Steelcityscape – A Journey
Previously we looked at the emergence of the rounded square motif in Aaronel’s metal sculptures. The rounded square became the dominate feature of her larger works, Mitosis III, 1972, for Grand Central Mall in Parkersburg West Virginia and Mitosis V, 1983 for Melbourne Square, an enclosed mall in Melbourne Florida. In between the creation of these two pieces, Aaronel produced Steelcityscape, 1976, a monumental stainless carbon steel work that epitomizes the rounded square motif and is recognized as her most well know and well loved work of art in the city of Pittsburgh. Aaronel describes it, “All the pieces are interdependent upon the total form, the beauty of geometry – a suspension in and a penetration of space. Two themes, roundness and squareness merge to form the motif – the rounded square.”
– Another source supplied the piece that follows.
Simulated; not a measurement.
{"formula": "Er2CI2", "space_group": "P-3m1", "property": "effective masses", "method": {"name": "r²SCAN+rVV10 without spin–orbit coupling or phonons, as the bare bands' conductivity masses, averaged over each edge's carriers at 300 K", "program": "Our DFT code and BoltzTraP2 26.3.1", "known_error": "We have no test with 4f electrons in the core, and in our tests against HSE06 with spin–orbit coupling, r²SCAN's mean masses were 8% off for the electrons of 12 semiconductors and 13% off for the holes of nine, which were mostly too light."}, "notes": ["A carrier's mass is the harmonic mean over directions.", "The distance to the next band is the least at one k-point, among the states within 0.1 eV of the edge.", "Spin–orbit coupling on its heavy atoms can change the masses markedly.", "Real 4f levels, which are left out, can lie within the gap, and then take the place of a band edge.", "Spin–orbit coupling splits a degenerate valence top, and can make the holes' density-of-states mass lighter.", "The remaining notes are on the crystal's structure and ground state.", "Er is calculated as trivalent, with its 4f electrons held in the core, so their moment and levels are left out. Its PAW file is pslibrary's, regenerated with an added f projector that was set by agreement with VASP.", "With spin–orbit coupling a gap in r²SCAN+rVV10 is usually too narrow, so it needn't be nearer the real one than the gap without.", "The ground state's values with spin–orbit coupling are our DFT code's without it, plus the changes that VASP finds in r²SCAN, since our DFT code can't add it with our PAW files that hold 4f electrons in the core."], "caution": "The crystal's structure or ground state is in some doubt; see the notes after the results.", "values": {"electron_mass_mₑ": 0.48, "electron_masses_by_direction_mₑ": {"in the ab plane": 0.33, "along c": 3.2}, "electron_density_of_states_mass_mₑ": 1.7, "effective_density_of_conduction_states_at_300_K_per_cm3": 5.5e+19, "conduction_bottom_at": "M", "distance_to_the_next_conduction_band_eV": 3.21, "hole_mass_mₑ": 0.71, "hole_masses_by_direction_mₑ": {"in the ab plane": 0.51, "along c": 3.2}, "hole_density_of_states_mass_mₑ": 1.4, "effective_density_of_valence_states_at_300_K_per_cm3": 4e+19, "valence_top_at": "Γ", "distance_to_the_next_valence_band_eV": 0.0}, "structure": {"cell": {"a": 3.807, "c": 10.377}, "sites": [["Er", "2d", "1/3", "2/3", 0.1234], ["C", "1a", 0, 0, 0], ["I", "2d", "1/3", "2/3", 0.671]], "relaxed_in": "r²SCAN+rVV10", "starting_structure": "a calculated one, made by putting other elements into a structure from the Materials Project or the Crystallography Open Database and relaxing it with the learned potential PET-OMat"}, "ground_state": {"method": "r²SCAN+rVV10", "program": "our DFT code", "energy_above_hull_meV_per_atom": 0, "magnetic_order_without_4f_moments": "none"}, "notes_on_the_results": {"notes": ["Two bands meet at the valence top, to within 5 meV.", "The remaining notes are on the crystal's structure and ground state.", "The ground state's band edges weren't searched for again with spin–orbit coupling, so its gap with that may be too wide.", "At its size, the gap in r²SCAN+rVV10 is typically 20 to 40% too narrow, by our tests, and can be under half the real one."]}, "run_times": {"this_property": ["Our DFT code, r²SCAN+rVV10 single point with band energies, 3 runs (5 atoms, 192 k-points): from 11 s (bands at 58 k-points) to 15 s (bands at 200 k-points) on 4 vCPUs (Intel Xeon), summing to 39 s.", "Our DFT code, r²SCAN+rVV10 single point with band energies, 3 runs (5 atoms, 192 k-points): from 5 s to 9 s (both of those: bands at 320 k-points) on 16 vCPUs (Intel Xeon), summing to 21 s.", "BoltzTraP2, band interpolation and Boltzmann transport (5 atoms, 3 bands, 610 irreducible k-points): 44 s on 4 vCPUs (AMD EPYC).", "Together these used 11 vCPU-minutes."]}}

One of three prize-winning works from the 1976 Society of Sculptors Show, Sites: Public and Private, Steelcityscape was designed specifically for its location on the portico of the City-County Building in downtown Pittsburgh Pennsylvania. The other two winners were Peter Calaboyias’s stainless steel Five Factors II for West Park (now at Mellon Park) and H. Douglas Pickering’s Clarion Call for Schenley Park.
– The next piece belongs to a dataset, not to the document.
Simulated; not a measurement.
{"formula": "CaB2O4", "space_group": "Cc", "property": "spin–orbit splittings at the band edges", "method": {"name": "r²SCAN with spin–orbit coupling", "program": "dft", "known_error": "In our tests on 11 semiconductors with no atom heavier than tellurium, r²SCAN's split-off energies were typically 5% under the measured ones (in Carrier and Wei, arXiv:cond-mat/0403409), while its gaps are usually too narrow, and its spin splittings have had only one test against measurement (Sakano et al., arXiv:1205.3005)."}, "notes": ["The bands, and so the gap, were made self-consistent with spin–orbit coupling, with no atom moved.", "Coordinates of k are in the reciprocal axes of the conventional cell.", "The remaining notes are on the crystal's structure and ground state.", "The gap in r²SCAN is typically 20 to 30% too narrow, by our tests."], "caution": "The crystal's structure or ground state is in some doubt; see the notes after the results.", "values": {"r²SCAN_gap_without_the_coupling_eV": 6.66, "r²SCAN_gap_with_the_coupling_eV": 6.66, "valence_top_at": "zone-boundary point k = (0, 1, 0)", "conduction_bottom_at": "near k = (0.5, 0, −0.5)", "valence_spin_splitting_meV": 0, "valence_spin_splitting_coefficient_α_eV_Å": "under 0.05", "conduction_spin_splitting_meV": 0}, "structure": {"cell": {"a": 5.143, "b": 11.833, "c": 4.766, "beta": 106.95}, "sites": [["Ca", "4a", 0, 0.1532, 0], ["B", "4a", 0.0752, 0.4795, 0.9077], ["B", "4a", 0.2886, 0.1348, 0.5936], ["O", "4a", 0.086, 0.209, 0.5276], ["O", "4a", 0.2381, 0.4904, 0.7063], ["O", "4a", 0.3321, 0.0576, 0.8182], ["O", "4a", 0.4611, 0.1344, 0.4152]], "relaxed_in": "r²SCAN", "starting_structure": "a calculated one from the Open Quantum Materials Database"}, "ground_state": {"method": "r²SCAN", "program": "dft", "energy_above_hull_meV_per_atom": 94, "magnetic_order": "none"}, "notes_on_the_results": {"notes": ["Without the coupling, neither edge is a threefold level that lies clear of the other bands, so no split-off energy is given.", "Spins at the valence edge: the band's two branches lie within 1 meV of each other. Near the zone-boundary point k = (0, 1, 0) they have no splitting that is linear in k, or one with a coefficient under 0.05 eV Å. The fit gives about 0.015, which is too small to be resolved here.", "Spins at the conduction edge: the band's two branches lie within 1 meV of each other. The edge is a valley away from the k-points at which time reversal makes them meet, so it has no linear coefficient.", "The remaining notes are on the crystal's structure and ground state.", "The crystal lies 94 meV per atom above another structure of this formula, a measured one (COD 9009534) in space group Pccn."]}, "run_times": {"this_property": ["r²SCAN+SOC single point with band energies (14 atoms, 64 k-points, with a search for the band edges over many further k-points): 11 s on 16 vCPUs (AMD EPYC)."]}}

Steelcityscape was installed in 1976. It weighs 3.5 tons and had to be removed from the City-County Building because it was too heavy and causing the portico to sink. It was moved to Fort Duquesne Boulevard along the Allegheny River at 9th Street.
Eventually it was moved upstream on the Allegheny River to Washington and Allegheny River Boulevards. This location, however, was a storage facility. Here the records go dark and I am unable to determine when or why it was placed in storage or at what point it was painted a plum color. We do know that being out of sight, Steelcityscape did deteriorate. As part of an ongoing conservation effort for its art collection, the City of Pittsburgh secured a private grant to restore Steelcityscape. The work, begun in 2009, was preformed by McKay Lodge Art Conservation Laboratory in Oberlin Ohio. Meanwhile, Aaronel and her husband Irv were given a tour of possible locations for Steelcityscape by Morton Brown, Public Art Manager for the city of Pittsburgh. They looked at a park on Mt. Washington overlooking the city, a small grassy area near the Convention Center and Mellon Park at 5th and Penn Avenues. Independent minded Aaronel had several qualms about each site. She eventually settled on Mellon Park which would be host for works of two other artists, Five Factors, by Peter Calaboyias and Untitled (January Sprinter), by Tom Morandi.
Steelcityscape was installed at its present location in Mellon Park on a cold day in January 2012, six months after Aaronel passed away.